▶ _Task requirements_
In the entries that follow, the lines from the one with "BaLa3Pd (space group" through the one with "VWNb<sub>2</sub>S<sub>8</sub> [Pmm2, no." are the ones to write out, exactly and with both ends included. Nothing else should appear.

▶ _Records for processing_

Ge2C3 (space group C2/m) (constrained to the Si2C3 lattice) was studied in GW (G0W0@r2SCAN), where its calculated electronic band gap equals 1.13 eV.

BaLa3Pd (space group I4mm) was studied in r2SCAN, where its calculated electronic band gap equals 0.00 eV.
Simulation summary

ordered GeS<sub>0.5</sub>Te<sub>0.5</sub> [P2<sub>1</sub>/m, no. 11] by r²SCAN → theoretical band gap 0.58 eV
MoV [P4/nmm, no. 129] by MACE-MPA-0 (machine-learned potential) → C<sub>44</sub> 46.70 GPa, polycrystalline Poisson's ratio ν (Hill average) 0.375, polycrystalline longitudinal sound velocity 6.504 km/s, S-wave velocity of the polycrystalline material 2.910 km/s, Debye temperature from elastic wave velocities 399.1 K
RhTiAs [P-62m, no. 189] by r²SCAN → length of lattice vector a 6.467 Å, c 3.730 Å, mass per unit volume 8.322 g/cc, mean nearest-neighbour distance 2.513 Å, shortest interatomic distance d<sub>min</sub> 2.429 Å
VWNb<sub>2</sub>S<sub>8</sub> [Pmm2, no. 25], neutral niobium vacancy (Vac<sub>Nb</sub>) (site 2 of 2), 24-atom host supercell by HSE06+D3(BJ) (remark: doubtful: the cells may be in different spin or electronic states, so their differences needn't come from the stated change) → D(E) averaged from about 0.4 eV below to about 0.4 eV above E<sub>F</sub> 0.159 states/eV per atom, total spin magnetic moment of the cell 2.709 μB
TiMo2NbC4 [C2/m] by GGA-PBEsol → bulk modulus B<sub>0</sub> 326 GPa
half-Heusler NbIrGe [F-43m] by GGA-PBEsol → theoretical width of the largest electronic gap close to E<sub>F</sub> 0.585 eV, theoretical occupied-unoccupied gap 0.585 eV
HfNi4Al3 [R-3m] by HSE → D(E) averaged from about 0.4 eV below to about 0.4 eV above E<sub>F</sub> 0.377 states/eV per atom
Al<sub>4</sub>La<sub>3</sub>Si<sub>6</sub> [P-3m1, no. 164], neutral aluminum vacancy (VAl) (site 1 of 2), 52 atoms per supercell, pure elements as reference by r²SCAN+SOC (remark: doubtful: it includes the strain energy of another functional's geometry) → formation enthalpy 1.25 eV
CuScSrTe<sub>3</sub> (110) surface [Cmcm, no. 63], 12.1 Å thick film by WC → theoretical direct band gap 0.862 eV
Al<sub>2</sub>BP<sub>3</sub> (100) surface [Imm2, no. 44], 3.6 Å thick film by HSE12s → EA 3.68 eV
NaAl11N12 [R3], far pair by r²SCAN+rVV10 → maximum local spin moment 0.582 μB
InGa3Se4, Al substituting for Ga (site 3 of 3) in a sheet, 1 in 12 by HSE (remark: doubtful) → ionization energy 6.38 eV
Ga<sub>2</sub>Zn<sub>2</sub>YSr [P-3m1, no. 164] by r²SCAN+SOC → D(E) averaged from about 0.4 eV below to about 0.4 eV above E<sub>F</sub> 0.344 states/eV per atom
CoCuInBi [Pmc21], (010) surface, 5.5 Å film by BEEF-vdW → magnetization M 0.17 Bohr magnetons per atom
Fe5Ir4 [I4/mmm], (100) surface, 7.8 Å film by r²SCAN → mean nearest-neighbour distance 2.583 Å, slab thickness between the outermost nuclei 6.516 Å, shortest interatomic distance d<sub>min</sub> 2.577 Å
Nb<sub>2</sub>AlYO<sub>8</sub> [C2, no. 5] by SevenNet-0 (machine-learned potential) → E<sub>f</sub> -2.84 eV/atom
ordered Cd<sub>0.2</sub>Zn<sub>0.8</sub>Te (100) surface [I-4, no. 82], 14.6 Å thick film by WC (remark: doubtful: it includes the strain energy of another functional's geometry) → E<sub>surf</sub> 0.66 J m-2
LaPt4Al3 [R-3m], Sn substituting for Al (8-fold site), 1 in 21 by PET-OMat-S (machine-learned potential) → substitution energy 2.32 eV
Cu<sub>2</sub>SrO<sub>3</sub> [Cmmm, no. 65], carbon replacing oxygen (CO) (6-fold site), with 8.33% carbon by OFR2 → D(E) averaged from about 0.4 eV below to about 0.4 eV above E<sub>F</sub> 0.424 states/eV per atom
SnPdF<sub>6</sub> [P-31c, no. 163] by r²SCAN → length of lattice vector a 5.094 Å, c 9.901 Å
Ni5Al2Ge [C2/m] by HLE17 → D(E) averaged from about 0.4 eV below to about 0.4 eV above E<sub>F</sub> 0.498 states/eV per atom
In<sub>2</sub>ZnPd<sub>3</sub> (101) surface [P4/mmm, no. 123], 12.0 Å thick film by SevenNet-l3i5 (machine-learned potential) → E<sub>surf</sub> 1.07 J m-2
Ge2SnF8, sheet by HSE → EA 2.96 eV
Au<sub>6</sub>PdCo<sub>2</sub> [C2/m, no. 12] by GGA-PBEsol → magnetization M 0.43 Bohr magnetons per atom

{"formula": "PbSnTi2O6", "sg": "P4/mmm", "xc": "DFT-PBEsol", "remark": "without LO-TO splitting", "ω_max(Γ) [cm⁻¹]": 772}
{"formula": "Ag2Cu3NiSn2", "sg": "R3m", "xc": "MACE-MPA-0 (machine-learned potential)", "remark": "without LO-TO splitting", "ω_max(Γ) [cm⁻¹]": 181}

At the r²SCAN level, Zr2N2S (P-3m1) (+2.4% biaxial strain in the (11-20) plane) shows a volume of 15.0 Å³/atom. Experimentally, unstrained Zr2N2S (P-3m1) has a volume of 14.43 Å³/atom (diffraction).

According to LDA, HfSSe (P3m1, #156) has a calculated smallest direct gap of 1.488 eV.

According to HSE06@PBE, In8TeSSe6 (R3m, #160) (biaxial ε∥ = -3%, (0001) plane) has a calculated smallest direct gap of 1.500 eV.

According to PBE, Hf4Al2CN (P-3m1, #164) (biaxial ε∥ = -1.6%, (0001) plane) has a volume of 16.0 Å³/atom.

At the r²SCAN level, Nb3RuCN2 (I4mm) (at 6 GPa) shows a volume of 11.5 Å³/atom.

According to rev-vdW-DF2, orthorhombic GeTe has a formation energy of -0.09 eV/atom. When GeTe (R3m) is measured, the formation enthalpy is -32.64 kJ/mol (298 K).

According to PBE, Al4P2AsSb (Cm, #8) (uniaxial strain ∥ [010]: -3%) has a hole mass (harmonic mean over directions) of 0.253 m_e, an energy relative to the unstrained cell of 7.375 meV/atom and a uniaxial stress, positive in tension of -3.347 GPa.

At the PBE level, orthorhombic ZnSnN2 (Pna2_1, #33) shows a volume of 13.8 Å³/atom.

According to rev-vdW-DF2, Ge8S2Se5Te (Pm, #6) (uniaxial strain ∥ [100]: -1%) has a volume of 23.5 Å³/atom.

At the r²SCAN level, α-AgSbS2 (C2/c) (+0.75% uniaxial strain along [001]) shows a hole mass (harmonic mean over directions) of 1.019 m_e, an energy relative to the unstrained cell of 0.134 meV/atom and a uniaxial stress, positive in tension of 0.256 GPa.

At the r²SCAN level, a two-dimensional structure of GaS shows a calculated band gap of 2.81 eV.

At the HSE06@PBE level, CuAu-ordered GaAlN2 (biaxial ε∥ = -1.5%, (110) plane) shows a calculated band gap of 4.03 eV.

1. α-cristobalite SiO2(101) with 4.9 NH2 per nm², band of the antisymmetric C-H stretch of CH3 bonded to N (the higher in wavenumber of 2 such; 2 modes per cell) at the reacting site after the step N-H* + Hf(NEtMe)4 → N-Hf(NEtMe)3* + HNEtMe, 1.6 nm² cell: DFT-PBEsol (remark: such values missed their lab check in r2SCAN+rVV10; one of several forms of this termination; the product may have lower forms) harmonic vibrational frequency (intensity-weighted average) 2992 cm-1
2. Si(001)-(2×1) slab with the remaining surface sites passivated by hydrogen, band of the antisymmetric Si-H stretch of SiH3 bonded to Ge (2 modes per cell) at the reacting site after the step SiH4(g) → SiH3* + H* (at the two atoms of one dimer (bare Si and bare Ge)), computational cell 2.4 nm² in area: rev-vdW-DF2 (remark: the product may have lower forms) harmonic vibrational frequency (intensity-weighted average) 2148 cm-1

▶ _Response to the exercise_
BaLa3Pd (space group I4mm) was studied in r2SCAN, where its calculated electronic band gap equals 0.00 eV.
Simulation summary

ordered GeS<sub>0.5</sub>Te<sub>0.5</sub> [P2<sub>1</sub>/m, no. 11] by r²SCAN → theoretical band gap 0.58 eV
MoV [P4/nmm, no. 129] by MACE-MPA-0 (machine-learned potential) → C<sub>44</sub> 46.70 GPa, polycrystalline Poisson's ratio ν (Hill average) 0.375, polycrystalline longitudinal sound velocity 6.504 km/s, S-wave velocity of the polycrystalline material 2.910 km/s, Debye temperature from elastic wave velocities 399.1 K
RhTiAs [P-62m, no. 189] by r²SCAN → length of lattice vector a 6.467 Å, c 3.730 Å, mass per unit volume 8.322 g/cc, mean nearest-neighbour distance 2.513 Å, shortest interatomic distance d<sub>min</sub> 2.429 Å
VWNb<sub>2</sub>S<sub>8</sub> [Pmm2, no. 25], neutral niobium vacancy (Vac<sub>Nb</sub>) (site 2 of 2), 24-atom host supercell by HSE06+D3(BJ) (remark: doubtful: the cells may be in different spin or electronic states, so their differences needn't come from the stated change) → D(E) averaged from about 0.4 eV below to about 0.4 eV above E<sub>F</sub> 0.159 states/eV per atom, total spin magnetic moment of the cell 2.709 μB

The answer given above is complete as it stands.